I don’t think Hamlet’s in love with his mom. Not by any stretch of the imagination. But I do think, he’s inappropriate with her in areas like this. Maybe he just doesn’t have good boundaries.

Proclaim no shame When the compulsive ardour gives the charge, Since frost itself as actively doth burn, And reason panders will.

Oh yeah. Compulsive order, giving the charge. Mmm-hmmm.
I mean, what’s funny about this is that it’s such a masculine way to think about lust. I mean- I think, in a man, lust can feel like a compulsion which charges forth. It’s sort of the nature of an erection.
But for women, who are Hamlet’s concern here, I can’t imagine any woman describing her desire this way. It’s more a heat that distracts than a compulsion that charges. It’s more like stepping into a warm pool. You want to swim, of course. Of course you want to swim. The water is warm and all you can think about is how warm the water is and how nice it would be to just sink into it. But it’s not a charge – unless we’re thinking of a charge in the electrical sense – in which case – okay – I can go with that. But even in the electrical sense – it’s not putting your finger in a light socket charge, it’s a bulb on a dimmer – which you can turn up quickly, sure – but you can also turn up slowly.

Rebellious hell, If thou canst mutine in a matron’s bones, To flaming youth let virtue be as wax And melt in her own fire.

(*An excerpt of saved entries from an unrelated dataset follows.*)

First-principles data

Q: What does DFT (LDA) give for the (110) surface of LiAlTe2 in I-42d (6.7 Å film)?
A: The calculated minimum direct band gap is 1.830 eV.

Task: estimate the HSE06+D3 result for a 2D sheet of Hf$_2$ZrSe$_4$Te$_2$ in Cm, No. 8 (1 layer).
Answer: calculated minimum direct band gap 0.789 eV

Task: estimate the hybrid DFT (HSE06) result for the (010) face of Ba$_2$CaWO$_6$ in C2/m, No. 12 (5.9 Å film).
Answer: calculated minimum direct band gap 3.778 eV
In the lab, bulk Ba2CaWO6 (I4/m) shows a band gap of 3.6 eV (powder, diffuse reflectance).

Task: estimate the hybrid DFT (HSE06) result for the (001) surface of SnGe5 in P21/m (10.1 Å film, hydrogen-capped).
Answer: calculated minimum direct band gap 0.581 eV

Q: What does r²SCAN+D4 give for Hg$_3$Zn$_2$SeTe$_4$ in Imm2, No. 44 (remark: doubtful: the gap is so narrow that the bands may be crossed or inverted)?
A: The calculated minimum direct band gap is 0.131 eV.

Task: estimate the HISS result for the (010) surface of Ag2HgSnS3Te in Cm (8.2 Å film).
Answer: calculated minimum direct band gap 2.543 eV

Task: estimate the optB88-vdW result for the (11-20) face of PbSnSe$_2$ in R-3m, No. 166 (8.5 Å film).
Answer: calculated minimum direct band gap 0.938 eV

Task: estimate the HISS result for the (010) face of ZnSnPSb in Cc, No. 9 (4.2 Å film).
Answer: calculated minimum direct band gap 1.673 eV

Task: estimate the DFT (r2SCAN) result for TaVO5 in P4/n.
Answer: calculated minimum direct band gap 2.282 eV

Q: What does HSEsol+SOC give for the (010) face of Ga$_4$AlP$_3$Sb$_2$ in Cm, No. 8 (6.1 Å film)?
A: The calculated minimum direct band gap is 1.065 eV.

Task: estimate the hybrid DFT (HSE06) result for the (11-20) face of Ti$_2$Fe$_3$Sb$_2$ in R3m, No. 160 (6.3 Å film).
Answer: calculated minimum direct band gap 0.484 eV

Task: estimate the hybrid DFT (HSE06) result for the (100) face of RbCuO$_2$ in Cmcm, No. 63 (7.3 Å film).
Answer: calculated minimum direct band gap 2.722 eV

Task: estimate the evGW0@PBEsol result for a 2D sheet of tetragonal BiOBr in P4/nmm, No. 129 (1 layer).
Answer: calculated minimum direct band gap 5.032 eV
Measurements on bulk BiOBr (P4/nmm) find a smallest direct gap of 3.0 eV (293 K, optical absorption).

Q: What does GW (G0W0@r²SCAN) give for CuAlSTe in Cc?
A: The calculated minimum direct band gap is 2.288 eV.

Q: What does DFT (PBEsol) give for In3Al2P5 in Cm?
A: The calculated minimum direct band gap is 1.415 eV.
When In3Al2P5 (alloy, P63mc) is measured, the band gap is 2.23 eV (nanostructure, 300 K, photoluminescence).

Q: What does HISS give for the (11-20) surface of Ba2AuN in R3m (4.0 Å film)?
A: The calculated minimum direct band gap is 1.934 eV.

Task: estimate the hybrid DFT (HSE06) result for MgSnO$_2$ in Ama2, No. 40.
Answer: calculated minimum direct band gap 3.219 eV

Q: What does r²SCAN+rVV10 give for a two-dimensional crystal of AlCl3 in No. 148 (layer count 2)?
A: The calculated minimum direct band gap is 6.239 eV.

Task: estimate the HSE06@PBE result for Al$_2$GaPAs$_2$ in Imm2, No. 44.
Answer: calculated minimum direct band gap 2.428 eV

Q: What does hybrid DFT (HSE06) give for Na$_2$Li$_2$SrP$_2$ in R-3m, No. 166?
A: The calculated minimum direct band gap is 1.896 eV.

Task: estimate the rVV10 result for the (100) face of Si in C2/m, No. 12 (12.0 Å film, hydrogen-capped).
Answer: calculated minimum direct band gap 1.078 eV
In experiments on bulk Si (Fd-3m), the smallest direct gap is 3.5 eV (approximate value).

Task: estimate the HSE06+D3(BJ) result for SnAu2F8 in P-1.
Answer: calculated minimum direct band gap 3.146 eV

Q: What does DFT (r2SCAN) give for the (010) face of BaN$_3$Cl in P2$_1$/m, No. 11 (8.9 Å film)?
A: The calculated minimum direct band gap is 4.507 eV.

Task: estimate the GW (G0W0@PBEsol) result for the (001) face of Ca$_2$MgS$_3$ in Immm, No. 71 (11.6 Å film).
Answer: calculated minimum direct band gap 3.939 eV

Q: What does DFT (LDA) give for MgZn$_2$S$_2$Te in Imm2, No. 44?
A: The calculated minimum direct band gap is 1.208 eV.

Q: What does hybrid DFT (HSE06) give for the (100) face of CdHgSSe in Pmn2$_1$, No. 31 (10.6 Å film)?
A: The calculated minimum direct band gap is 1.838 eV.

Task: estimate the DFT (LDA) result for MoSeTe in Pnnm, No. 58.
Answer: calculated minimum direct band gap 0.996 eV

Task: estimate the DFT (PBEsol) result for the (110) face of NH$_4$At in P-43m, No. 215 (15.4 Å film).
Answer: calculated minimum direct band gap 2.333 eV

Q: What does DFT (LDA) give for Hf$_4$ZrS$_4$Se$_6$ in Cm, No. 8?
A: The calculated minimum direct band gap is 0.563 eV.

Q: What does hybrid DFT (HSE06) give for the (100) surface of La5PAs4 in Immm (4.3 Å film)?
A: The calculated minimum direct band gap is 1.464 eV.

Task: estimate the r²SCAN+D3(BJ) result for a sheet of Sb3AsS6 in P21/m (2 layers).
Answer: calculated minimum direct band gap 0.755 eV

Task: estimate the HISS result for the (001) face of CsTeSe$_3$ in P2$_1$/c, No. 14 (6.5 Å film).
Answer: calculated minimum direct band gap 1.254 eV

Here’s hell. Rebellious hell. No less.
It can create a mutiny, an upheaval, a revolution in an older woman’s bones, And if this is possible, if this is so – then youth, in flames already, might as well dissolve all virtue in its hot desire. Go ahead young people, screw your brains out – no holds barred – since an old lady is getting hot with lust, you might as well let it all out – Go nuts. No controls on anyone anymore, kids. Go to it.